From the New York Times, a surprisingly sedate list of ten books the contentious author and playwright Larry Kramer has picked for an imagined desert island sojurn:
“Remembrance of Things Past,” Marcel Proust, translated by C.K. Scott Moncrieff
The greatest (gay) novel, translated by its great (gay) translator. I much prefer this original English translation to all the subsequent attempts by others to make it into “In Search of Lost Time.”
“A Handful of Dust,” Evelyn Waugh
Waugh, along with P.G. Wodehouse, was one the greatest users of the English language. Both men just loved words and how to use them to their unusually best advantage. Anyone trying to master the English language would do well to study either one. Any of Waugh’s novels is impressive, but this one may be the best.
“The Iceman Cometh,” by Eugene O’Neill
This, with “Long Day’s Journey Into Night,” are the great American plays.
“Sweet Bird of Youth,” Tennessee Williams
A very underrated Williams play, written for his friend Tallulah Bankhead.
“IBM and the Holocaust,” Edwin Black
How one of America’s greatest technology companies came to Hitler’s aid. This will utterly and completely shock you, or it should.
“Eichmann in Jerusalem,” Hannah Arendt
Arendt was one of the greatest political philosophers and thinkers of the 20th century, and this is her masterpiece.
“The Big Sleep,” Raymond Chandler
Chandler is another great writer who loves words and language.
“The Adolescent,” Fyodor Dostoyevsky
The greatest Dostoyevsky novel for me. I first read it in the MacAndrew translation for Anchor Books, which bowled me over. The Penguin Classics edition, retitled “The Devils,” and translated by Jessie Coulson, is also good. Coulson was a great translator of Chekhov, so I have a warm spot for her.
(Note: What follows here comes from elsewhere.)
Surrogate-model predictions

At the ML-predicted HSE06 level, the 1NN complex of one Be atom in place of a host Mg atom with the Ga_O substitutional defect in rock-salt MgO (remark: shallow levels aren't counted) shows a transition level above valence band (+5/+3) of 1.22 eV. At the estimated HSE06 level, substitutional silicon on the gallium sublattice next to a missing gallium atom in hexagonal GaN shows a neutral binding energy of 2.66 eV. At the estimated HSE06 level, one H atom in an interstitial position with the Cu_i defect as its nearest neighbour in α-quartz SiO2 (remark: shallow levels aren't counted) shows a 0/-2 ionization level above the VBM of 7.19 eV. According to surrogate r2SCAN, Zr substituting Be and migrating via a Be vacancy carrying total charge 0 in BeO (space group P63mc) (wurtzite) has a hopping barrier for long-range diffusion of 2.4 eV. At the ML-HSE06 level, a nearest-neighbor pair of a Cu_i interstitial and Bi on the C site in diamond shows a neutral complex dissociation energy of 2.06 eV. According to ML-HSE06, the Ag_Zr-V_O complex in monoclinic ZrO2 (remark: shallow levels aren't counted) has a +2/+1 transition level relative to the CBM (downward) of 4.71 eV. According to ML-estimated r2SCAN, mobile interstitial Sn carrying total charge +4 in β-Si3N4 has a migration barrier of 0.47 eV. At the ML-HSE06 level, interstitial Cu beside substitutional Cu on the C sublattice in 4H-SiC shows a pair binding energy at total charge -2 of 2.27 eV. According to ML-predicted HSE06, titanium substituting for hafnium beside cadmium substituting for hafnium in monoclinic HfO2 has a binding energy (positive if they attract) (Cd_Hf(-1) + Ti_Hf(0) → Cd_Hf–Ti_Hf(-1)) of 0.3 eV. According to ML-estimated HSE06, zinc at a gallium site beside germanium on the gallium site in β-Ga2O3 (remark: shallow levels aren't counted) has a E(+1/0) − E_VBM of 0.61 eV. At the estimated HSE06 level, substitutional Te on the O site as a nearest neighbour of one Se atom in place of a host O atom in wurtzite ZnO (space group P63mc) shows a pair binding energy (Se_O(0) + Te_O(0) → Se_O–Te_O(0)) of 0.07 eV. According to ML-predicted HSE06, a nearest-neighbor pair of a Be atom at an interstitial site and substitutional N on the O sublattice in quartz-type GeO2 has a binding energy, neutral complex from neutral partners of 3.12 eV.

All results below come from a machine-learned surrogate that estimates what the named method would give; none is a calculation or measurement. Some random noise has been added.

If ML-predicted r2SCAN is used for P at a site normally held by Ge at the plane of contact between amorphous La0.6Al0.4O1.5 and Ge(001) (remark: an idealized interface; a learned potential made the glass), the resulting dopant segregation energy (best interface site relative to the semiconductor interior, negative if the interface is preferred) is -1.59 eV.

The Vintage edition is translated by Pevear and Volokhonsky, the current darlings of the purists.
“The Progress of Love,” Alice Munro
In fact, anything by Munro.
“Voices from Chernobyl,” Svetlana Alexievich
From the 2015 winner of the Nobel Prize for literature, comes one of the most heartbreaking records of destructive humanity that I’ve ever read.